On Monday, July 13, 2026, the Space Development Agency (SDA) awarded two firm-fixed-price Other Transaction Authority (OTA) rapid prototyping agreements totaling approximately $1.75 billion to expand its space-based missile tracking capabilities.

The contracts select L3Harris Technologies and Sierra Space Corporation to manufacture and deliver a combined total of 36 satellites. Operating as part of the Tracking Layer for Tranche 3 of the Proliferated Warfighter Space Architecture (PWSA), the spacecraft will directly support the U.S. Space Force’s “Golden Dome for America” layered defense initiative to defend against hypersonic and advanced ballistic missile threats.
Program Structure and Constellation Expansion
The newly structured procurement—designated by the agency as the Accelerated Missile Defense Tranche 3 (AMDT3) program—serves as an expansion layer to accelerate orbital sensor deployments over high-threat zones. Under the terms of the allocation, L3Harris received a $955 million agreement, while Sierra Space was awarded $798 million.
The AMDT3 framework expands upon the foundational Tranche 3 Tracking Layer contracts finalized by the SDA in December 2025, which originally allocated $3.5 billion across Lockheed Martin, Rocket Lab, Northrop Grumman, and L3Harris to build an initial batch of 72 satellites. This accelerated 36-satellite addition expands the total volume of the Tranche 3 tracking constellation to 104 space vehicles distributed across multiple orbital planes.
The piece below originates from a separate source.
| compound | symmetry | method | density ρ [g/cc] | energy relative to competing phases [meV atom⁻¹] | energy of cohesion [eV per atom] | N(E_F) [per eV per atom] |
|---|---|---|---|---|---|---|
| LiTi2TaN4 | #51 | r²SCAN | 7.41 | 28 | 6.35 | 0.23 |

Orbital Deployment and Technical Variations
The 36 incoming AMDT3 satellites will be deployed across four distinct low-Earth orbit (LEO) planes, split into balanced technical configurations:
- L3Harris Fleet: Responsible for delivering 18 missile defense variants distributed across two orbital planes. These platforms utilize a design derived from the company’s Hypersonic and Ballistic Tracking Space Sensor (HBTSS) and feature medium-field-of-view infrared payloads engineered to generate fire control-quality targeting coordinates.
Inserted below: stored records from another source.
First-principles data

Formula  Case  Theory  Remark  Result
bare InP(110) surface  reaction Te (adatom) + P (top layer) → Te (top layer) + P (adatom) (an adatom's exchange into the top layer), 1.47 nm² cell  transition-state theory on r2SCAN+rVV10  not checked against measurements; a lower path may exist  log10 of the rate constant of crossing the barrier in s⁻¹ (400 °C) 0.7; log10 of the rate constant of crossing the barrier in s⁻¹ (550 °C) 2.9; log10 of the rate constant of crossing the barrier in s⁻¹ (700 °C) 4.5
non-crystalline HfO₂ with 6.7 F atoms per square nanometre  etch step *HfF5 + *O + HF(g) + H2O(g) → *HfF5-F + *O-H + H2O(g) (HF splitting its H-F bond over HfF5 and O, with H2O as the proton's relay), at a site where one Hf atom starts bonded to F at 1.89, F at 2.06, F at 2.09, F at 2.15, F at 2.16, O at 1.96 Å, 1.19 nm² cell  transition-state theory on ωB97M-V//r2SCAN+rVV10  not checked against measurements; a barrierless path may exist; a higher saddle may lie on the way; a lower path may exist; one patch of a glass that a learned potential made; one site of one small amorphous model; the products lie above the transition state; the saddle may be that of another motion; the surface is metastable, as it has a lower form  log10 of the rate constant of crossing the barrier in s⁻¹ (from the adsorbed state, 25 °C) -0.2; log10 of the rate constant of crossing the barrier in s⁻¹ (from the adsorbed state, 250 °C) 5.8; log10 of the rate constant of crossing the barrier in s⁻¹ (from the adsorbed state, 600 °C) 8.9
Si(110) surface with all other surface sites capped by H  reaction SiH3CH3(g) → SiH2CH3* + H* (dissociative adsorption) at two bonded surface atoms (bare Ge and bare Ge), 1.25 nm² cell  transition-state theory on r2SCAN+rVV10  this method missed its lab check on barriers  log10 of the rate constant of crossing the barrier in s⁻¹ (from the adsorbed state, 800 °C) 8.8; log10 of the rate constant of crossing the barrier in s⁻¹ (from the adsorbed state, 1000 °C) 9.3
otherwise clean pseudomorphic Si₀.₇₅Ge₀.₂₅(001)-2×1 on Si (−1.0% in-plane strain)  reaction H* + H* → H2(g) (recombinative desorption) at neighbouring atoms of two dimers in one row (Ge-H and Ge-H), 2.36 nm² cell  transition-state theory on HSE06-D3(BJ)//r2SCAN+rVV10  r2SCAN+rVV10 missed its lab check on barriers; one random arrangement of the alloy  log10 of the rate constant of crossing the barrier in s⁻¹ (400 °C) 2.6; log10 of the rate constant of crossing the barrier in s⁻¹ (600 °C) 5.1; log10 of the rate constant of crossing the barrier in s⁻¹ (800 °C) 6.6; log10 of the rate constant of crossing the barrier in s⁻¹ (1000 °C) 7.7
α-cristobalite SiO₂(101) with 4.9 × 10¹⁴ NH₂ groups per cm²  reaction N-H* + Zr(NMe2)4 → N-Zr(NMe2)3* + HNMe2 (first ligand exchange), 1.63 nm² cell  transition-state theory on ωB97M-V//r2SCAN+rVV10  r2SCAN+rVV10 missed its lab check on barriers; the products lie above the transition state; the surface is metastable, as it has a lower form  log10 of the rate constant of crossing the barrier in s⁻¹ (from the adsorbed state, 100 °C) 6.8; log10 of the rate constant of crossing the barrier in s⁻¹ (from the adsorbed state, 200 °C) 8.1; log10 of the rate constant of crossing the barrier in s⁻¹ (from the adsorbed state, 300 °C) 9.0; log10 of the rate constant of crossing the barrier in s⁻¹ (from the adsorbed state, 400 °C) 9.6
β-Si₃N₄(0001) surface with 6.0 NH₂/nm² and 6.0 NH/nm²  reaction N-Hf(C5H5)(NMe2)2* + NH3 + NH3 → N-Hf(C5H5)(NH2)(NMe2)* + HNMe2 + NH3 (co-reactant's ligand exchange; following N-H* + HfCp(NMe2)3 → N-Hf(C5H5)(NMe2)2* + HNMe2; the grafted Hf is bonded to one NH of the surface), 1.50 nm² cell  transition-state theory on r2SCAN+rVV10  this method missed its lab check on barriers  log10 of the rate constant of crossing the barrier in s⁻¹ (from the adsorbed state, 100 °C) 0.3; log10 of the rate constant of crossing the barrier in s⁻¹ (from the adsorbed state, 200 °C) 2.4; log10 of the rate constant of crossing the barrier in s⁻¹ (from the adsorbed state, 300 °C) 3.8; log10 of the rate constant of crossing the barrier in s⁻¹ (from the adsorbed state, 400 °C) 4.8
dimerized silicon (100)-(2×1) whose dimers each carry one hydrogen atom and one OH group, the latter always on the same side of the row  reaction O-H* + BCl3 → O-BCl2* + HCl (first ligand exchange), 1.18 nm² cell  transition-state theory on rev-vdW-DF2//r2SCAN+rVV10  r2SCAN+rVV10 missed its lab check on barriers  log10 of the rate constant of crossing the barrier in s⁻¹ (from the adsorbed state, 400 °C) 6.5
clean Si(001)-(2×1) with a top layer of Ge  reaction Sn (adatom) + Ge (top layer) → Sn (top layer) + Ge (adatom) (an adatom's exchange into the top layer), 2.36 nm² cell  transition-state theory on rev-vdW-DF2//r2SCAN+rVV10  not checked against measurements; a spin crossing wasn't calculated; its electronic state is in doubt  log10 of the rate constant of crossing the barrier in s⁻¹ (400 °C) 5.6; log10 of the rate constant of crossing the barrier in s⁻¹ (600 °C) 7.3; log10 of the rate constant of crossing the barrier in s⁻¹ (800 °C) 8.3; log10 of the rate constant of crossing the barrier in s⁻¹ (1000 °C) 9.0
Cu(100) with a terrace F coverage of 1.0 nm⁻²  etch step *Cu + *F → CuF(g) (the Cu is an adatom, and takes F from the terrace), 1.01 nm² cell  transition-state theory on r2SCAN+rVV10  not checked against measurements; a higher saddle may lie on the way; the products lie above the transition state  log10 of the rate constant of crossing the barrier in s⁻¹ (25 °C) 9.2; log10 of the rate constant of crossing the barrier in s⁻¹ (250 °C) 10.7; log10 of the rate constant of crossing the barrier in s⁻¹ (600 °C) 11.5
Mo(110) clean surface  reaction SiH3(NiPr2) → SiH3* + NiPr2* (dissociative adsorption), 1.12 nm² cell  transition-state theory on rev-vdW-DF2//r2SCAN+rVV10  r2SCAN+rVV10 missed its lab check on barriers; a lower path may exist  log10 of the rate constant of crossing the barrier in s⁻¹ (from the adsorbed state, 100 °C) 8.1; log10 of the rate constant of crossing the barrier in s⁻¹ (from the adsorbed state, 200 °C) 9.2; log10 of the rate constant of crossing the barrier in s⁻¹ (from the adsorbed state, 300 °C) 9.9; log10 of the rate constant of crossing the barrier in s⁻¹ (from the adsorbed state, 400 °C) 10.4
(100) surface of HfF₄  ligand transfer F* + SiCl(CH3)3 → Cl* + SiF(CH3)3, which hands Cl to a top Hf atom (originally bonded to 6 F), 1.52 nm² cell  transition-state theory on rev-vdW-DF2//r2SCAN+rVV10  r2SCAN+rVV10 missed its lab check on barriers  log10 of the rate constant of crossing the barrier in s⁻¹ (from the adsorbed state, 150 °C) 1.4; log10 of the rate constant of crossing the barrier in s⁻¹ (from the adsorbed state, 250 °C) 3.5; log10 of the rate constant of crossing the barrier in s⁻¹ (from the adsorbed state, 350 °C) 5.0
AlN(0001) with adsorbed H  reaction NH3(g) + H* → NH2* + H2(g) (exchange with a surface group; the molecule's H atom bonds to the surface group's H atom, and the rest of the molecule stays on the surface) at a surface Al atom, H on three top atoms in four, 1.00 nm² cell  transition-state theory on rev-vdW-DF2//r2SCAN+rVV10  not checked against measurements  log10 of the rate constant of crossing the barrier in s⁻¹ (from the adsorbed state, 1100 °C) 8.5; log10 of the rate constant of crossing the barrier in s⁻¹ (from the adsorbed state, 1350 °C) 9.3; log10 of the rate constant of crossing the barrier in s⁻¹ (from the adsorbed state, 1600 °C) 9.8
(110) surface of CuCl  ligand transfer Cl* + Hacac → acac* + HCl, which hands acac to a top Cu atom (originally bonded to 3 Cl), 1.60 nm² cell  transition-state theory on HSE06-D3(BJ)//r2SCAN+rVV10  r2SCAN+rVV10 missed its lab check on barriers; a lower path may exist; the products lie above the transition state; the whole slab distorted, so it may not be the real surface  log10 of the rate constant of crossing the barrier in s⁻¹ (from the adsorbed state, 150 °C) -9.9; log10 of the rate constant of crossing the barrier in s⁻¹ (from the adsorbed state, 250 °C) -5.3; log10 of the rate constant of crossing the barrier in s⁻¹ (from the adsorbed state, 350 °C) -2.1
fluorinated β-Ga₂O₃(010) with 11.6 F/nm²  ligand transfer F* + AlH(CH3)2 → H* + AlF(CH3)2, which hands H to a top Ga atom (originally bonded to 3 F and 2 O), 1.37 nm² cell  transition-state theory on r2SCAN+rVV10  this method missed its lab check on barriers; a lower path may exist; the products lie above the transition state; the surface is metastable, as it has a lower form  log10 of the rate constant of crossing the barrier in s⁻¹ (from the adsorbed state, 150 °C) 6.8; log10 of the rate constant of crossing the barrier in s⁻¹ (from the adsorbed state, 250 °C) 7.9; log10 of the rate constant of crossing the barrier in s⁻¹ (from the adsorbed state, 350 °C) 8.7
Re(0001) with a terrace F coverage of 8.6 nm⁻²  etch step *ReF5 + *F → ReF6(g) (the Re is an adatom, and takes F from the terrace), 1.05 nm² cell  transition-state theory on r2SCAN+rVV10  not checked against measurements; the products lie above the transition state  log10 of the rate constant of crossing the barrier in s⁻¹ (25 °C) -13.0; log10 of the rate constant of crossing the barrier in s⁻¹ (250 °C) -2.1; log10 of the rate constant of crossing the barrier in s⁻¹ (600 °C) 3.7
Ir(111) with 3.9 Br per nm² on its terrace  etch step *IrBr + *Br → IrBr2(g) (the Ir is an adatom, and takes Br from the terrace), 1.02 nm² cell  transition-state theory on r2SCAN+rVV10  not checked against measurements; the products lie above the transition state  log10 of the rate constant of crossing the barrier in s⁻¹ (25 °C) 11.6; log10 of the rate constant of crossing the barrier in s⁻¹ (250 °C) 11.9; log10 of the rate constant of crossing the barrier in s⁻¹ (600 °C) 12.1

- Sierra Space Fleet: Tasked with providing 18 missile warning and tracking variants across the remaining two orbital planes. These vehicles will be constructed using the company’s standardized “Horizon” spacecraft bus architecture, which was developed to fulfill its prior SDA Tranche 2 Tracking Layer prime contract awarded in January 2024.
All 36 spacecraft will integrate optical inter-satellite links to communicate directly with the PWSA Transport Layer, allowing for rapid routing of sensor alerts directly to tactical military networks.
Executing Accelerated Spatial Defense Vows
The contract acceleration directly addresses federal mandates to field a functional homeland missile defense layer by the conclusion of the decade. By utilizing proliferated, smaller satellite platforms rather than traditional, high-cost single spacecraft, the Space Force aims to reduce tracking revisit times and enhance systemic orbital resilience.
“With these awards, SDA is accelerating the deployment of the Tracking Layer to provide the homeland, our deployed forces, and allies with global, persistent indications, detection, identification, warning, tracking, and defense against advanced and evolving missile threats,” stated Gurpartap “GP” Sandhoo, SDA Director and Space Force Portfolio Acquisition Executive for Missile Warning and Tracking.
Integration and Launch Windows
Both prime contractors will handle full-stack vehicle integration, assembly, and checkout operations within their respective defense manufacturing complexes. According to the milestone schedule provided by the Space Force, all 36 accelerated space vehicles must be completed, tested, and ready for launch manifest integration by the end of 2028.